Problem statement: In the bug report below, which flag makes the stack deploy command wait until all services converge?

Extract to read:
`stack deploy --detach=false` will hang forever if a service is completed.
Description
Deploying a stack and waiting until all services converge using --detach=false will block forever if the service already completed and is not configured to restart.
Reproduce
Consider the following compose.yaml file (modified from #4907):
services:
a_service:
image: nginx:alpine
healthcheck:
test: ["CMD", "sh", "-c", "if [ ! -f \"/count\" ] ; then ctr=0; else ctr=`cat /count`; fi; ctr=`expr $${ctr} + 1`; echo \"$${ctr}\" > /count; if [ \"$$ctr\" -gt 4 ] ; then exit 0; else exit 1; fi"]
interval: 10s
timeout: 3s
retries: 3
start_period: 60s
deploy:
replicas: 3
b_service:
image: hello-world
deploy:
restart_policy:
condition: on-failure
c_service:
image: nginx:alpine
Deploy this stack with:
docker stack deploy -c compose.yaml test --detach=false
The b_service will exit immediately with exit code 0 and will not restart because of the restart_policy. However the deploy command will try to wait until b_service converges but this will block forever.
Expected behavior
I expect, that the the service should be considered as completed and keep going or fail with an appropriate error message.

Material supplied:
Calculated properties

* tetragonal BaSrAu2 [P4/mmm, no. 123]: LAK E_f -0.9 eV per atom
* monoclinic KNaYScSe4 [P2/m, no. 10]: SOGGA (remark: doubtful: it includes the strain energy of another functional's geometry) E_f -1.6 eV per atom
* trigonal ZrNbVN3 [P-3m1, no. 164]: r2SCAN+rVV10 E_f -1.4 eV per atom
* Ni2AlGa [P4/mmm]: DFT (PBEsol) E_f -0.5 eV per atom
* trigonal ScLa [P-3m1, no. 164]: WC (remark: doubtful: it includes the strain energy of another functional's geometry) E_f 0.1 eV per atom
* orthorhombic TaTiW [Imma, no. 74]: DFT (r2SCAN) E_f 0.0 eV per atom
* W5Cu [Cmmm]: PET-OMat-S (machine-learned potential) E_f 0.3 eV per atom
* monoclinic Zr2Nb2CN [P2/m, no. 10]: SG4 E_f -0.9 eV per atom
* orthorhombic LiZrNO [Pmmn, no. 59]: r2SCAN+D3(BJ) E_f -2.4 eV per atom
* Ba2Ni3 [P-3m1]: rMS-RPBEl E_f 0.0 eV per atom
* Zn4OS3 [P-43m]: hybrid DFT (HSE06) (remark: doubtful: it includes the strain energy of another functional's geometry) E_f -1.0 eV per atom
* Tl4H2SeSBr2 [Pm]: DFT (r2SCAN) E_f -0.6 eV per atom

Expected answer: The --detach=false flag.